Paper No. 143-14
Presentation Time: 11:45 AM
PRE-MIOCENE AGED SAPROLITE ZONE IN THE COYOTE MOUNTAINS, SALTON TOUGH, SOUTHERN CALIFORNIA
A 12+ meter thick paleo-saprolite zone (PSZ), in the Coyote Mountains (CM), has been mapped under Miocene aged subaerial sediments of the Split Mountain Group. PSZ and sediments are on a horst, in a graben associated with the first two of three episodes of extension linked to the southern Basin and Range Province. Sediments are under the volcanics of the 17 Ma aged Alverson Formation. PSZ is developed on a foliated Jurassic granitoids and Paleozoic (?) to Triassic metasediments. The presence of this PSZ implies a period of tectonic stability that is difficult to associated with the tectonically active CM. West of the CM, Gastil (1961) mapped an “Old Erosional Surface” (OES) on the Peninsular Ranges Batholith. The PSZs developed on this OES represents a ”stable terrain”. Gastil’s OES is equivalent to Axen et al.’s (2000) “Well-Preserved Paleogene Erosional Surfaces”. Axen et al. have dated this Surface at 65 - 45 Ma and interpret the Surface as representing “tectonic quiescence”. The removal of the upper part of the Batholith facilitated the formation of the OES. Axen et al. dated the removal of 12 + kilometers of the upper part of the Batholith using cooling ages from biotite, potassium feldspar and apatite crystallization ages. Starting in the west (104 to 101 Ma) the cooling ages become progressively younger to the east (87 to 74 Ma). Axen et al. have a cooling age in the CM of 74 Ma that matches, to some extent, the cooling ages of other basement exposures in the Salton Trough and the eastern side of the Batholith. The comparison of the cooling dates, PSZ and OES between the Salton Trough, CM and the east side of the Batholith indicates a continuation of the basement terrain, PSZ, and “OES” to the east (to Sanora?). Incised into the “OES”, above the West Salton Detachment, is an Eocene aged river channel (Gastil, 1961; Minch, 1979; Abbott and Smith, 1989) containing cobbles that have been uniquely source to Sonora, Mexico.

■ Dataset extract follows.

DFT results

AMSET in r2SCAN with spin-orbit coupling run on monoclinic InSb2S4I (C2/m), temperature: 300, carriers: holes, doping: 19 finished: mobility of holes at 300 K by AMSET = 5 cm²/(V s), Seebeck coefficient with 10¹⁹ holes per cm³ at 300 K by AMSET = 385 μV/K, peak power factor with holes at 300 K by AMSET = 11.9 μW/(cm K²)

Task: estimate the transition-state theory on r²SCAN+rVV10 (no better than guessing on published processes) result for the initial uptake of Mo(CO)6 after the inhibitor pyridine (100 Pa; a layer with a one-molecule gap in each cell wherever it stays) on bare Mo(110) versus amorphous SiO2 with 4.1 OH per nm² (precursor at 10 Pa) (remark: this method missed its lab check on sticking probabilities; first steps on ideal surfaces, not a film's selectivity; one patch of a glass that a learned potential made; the slab has a lower form; this approach missed its lab check on selectivity; uptake on Mo(110) is rough).
Answer: log10 of the ratio of the uptake rate on Mo(110) to that on SiO2 at 150 °C 9.8, log10 of the ratio of the uptake rate on Mo(110) to that on SiO2 at 250 °C 8.2 and log10 of the ratio of the uptake rate on Mo(110) to that on SiO2 at 350 °C 6.8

Abbott, P. L., and Smith, T. E., 1989, Sonora. Mexico source for the Eocene Poway conglomerate of southern Calif.; Geology, v. 17, p, 329-332.
Axen, G. J., Grove, M., Stock, D., Lovera, O. M., Rothstein, D, A., Fletcher, J. M., Furley, K., Abbott, P. L., 2000, Thermal evolution of Monte Blanco dome: Low-angle normal faulting during Gulf of Calif. rifting and late Eocene denudation of the eastern Peninsular Ranges: Tectonics 19, 197-212.